John C. Reilly, always reliable and usually a groomsman, finally gets to headline in this biting parody that principally posits itself as a farcical take on the Johnny Cash biopic, Walk the Line. This first-half is funny enough, but the film really clicks once its focus shifts toward a broader lampoon of the music industry and American social history, starting with Dewey (Reilly) in his Dylan-esque protest period (filmed as a black & white riff on Pennebaker’s Don’t Look Back) and continuing through a sojounrn to India for mediation and dropping acid with the Beatles, his Brian Wilson SMiLE period, a cheesy 70s TV variety show, and finally watching his old hits being sampled by contemporary rap artists, which naturally paves the way for the climactic Lifetime Achievement Tribute Performance™.

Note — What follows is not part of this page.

Learned estimates of DFT results for possibly hypothetical materials:

orthorhombic BKNa2O3 (space group Pnma, No. 62); ML-r2SCAN+SOC; CB spin splitting: 0.0 meV
rhombohedral BiScSe3 (space group R3m, No. 160); ML-r2SCAN+SOC; CB spin splitting: 148.1 meV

The array of supporting appearances alone is worth the price of admission. Harold Ramis leads a consortium of Hasidic record producers; Frankie Muniz as Buddy Holly; The White Stripes' Jack White as Elvis; The Beatles are played by Jack Black (Paul), Paul Rudd (John), Justin Long (George), and Jason Schwartzman (Ringo); Eddie Vedder gives Dewey an incomprehensible, Bono-style intro at the tribute special, during which Dewey's signature song, "Walk Hard," is covered by a quartet of Lyle Lovett, Jewel, Jackson Browne, and...Ghostface Killah? And, naturally, there is the obligatory, uncredited Jonah Hill cameo.

Mostly, however, this film belongs to Reilly, who sings, cracks wise, runs through the street nearly naked, and does yeoman’s work in this spotty, but mostly screamingly funny satire.